DOCUMENT TEXT
Tuesday, December 6, 2011

Power laws in finance

My latest column in Bloomberg looks very briefly at some of the basic mathematical patterns we know about in finance. Science has a long tradition of putting data and observation first. Look very carefully at what needs to be explained -- mathematical patterns that show up consistently in the data -- and then try to build simple models able to reproduce those patterns in a natural way.

This path has great promise in economic finance, although it hasn't been pursued very far until recently. My Bloomberg column gives a sketch of what is going on, but I'd like to give a few more details here and some links.

The patterns we find in finance are statistical regularities -- broad statistical patterns which show up in all markets studied, with an impressive similarity across markets in different countries and for markets in different instruments. The first regularity is the distribution of returns over various time intervals, which has been found generically to have broad power law tails -- "fat tails" -- implying that large fluctuations up or down are much more likely than they would be if markets fluctuated in keeping with normal Gaussian statistics. Anyone who read The Black Swan knows this.

This pattern has been established in a number of studies over the past 15 years or so, mostly by physicist Eugene Stanley of Boston University and colleagues. This paper from 1999 is perhaps the most notable, as it used enormous volumes of historical data to establish the fat tailed pattern for returns over times ranging from one minute up to about 4 days. One of the most powerful things about this approach is that it doesn't begin with any far reaching assumptions about human behaviour, the structure of financial markets or anything else, but only asks -- are there patterns in the data? As the authors note:
The most challenging difficulty in the study of a financial market is that the nature of the interactions between the different elements comprising the system is unknown, as is the way in which external factors affect it. Therefore, as a starting point, one may resort to empirical studies to help uncover the regularities or “empirical laws” that may govern financial markets.    
This strategy seems promising to physicists because it has worked in building theories of complex physical systems -- liquids, gases, magnets, superconductors -- for which it is also often impossible to know anything in great detail about the interactions between the molecules and atoms within. This hasn't prevented the development of powerful theories because, as it turns out, many of the precise details at the microscopic level DO NOT influence the large scale collective properties of the system. This has inspired physicists to think that the same may be true in financial markets -- at least some of the collective behaviour we see in markets, their macroscopic behaviour, may be quite insensitive to details about human decision making, market structure and so on.

EXPLORE THE MATERIAL
A - List every complex physical system that the post on power laws in finance names when it talks about building theories of such systems.
B - According to the post on power laws in finance, for what range of times did the 1999 paper establish the fat tailed pattern in returns?

INFORMATION SHOWN
When GaAlAgKS4 (I-4, no. 82) is calculated with GGA-PBEsol, the static dielectric constant is 8.3.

OUTPUTS BY TASK
A - Liquids, gases, magnets, superconductors

B - From one minute up to about 4 days.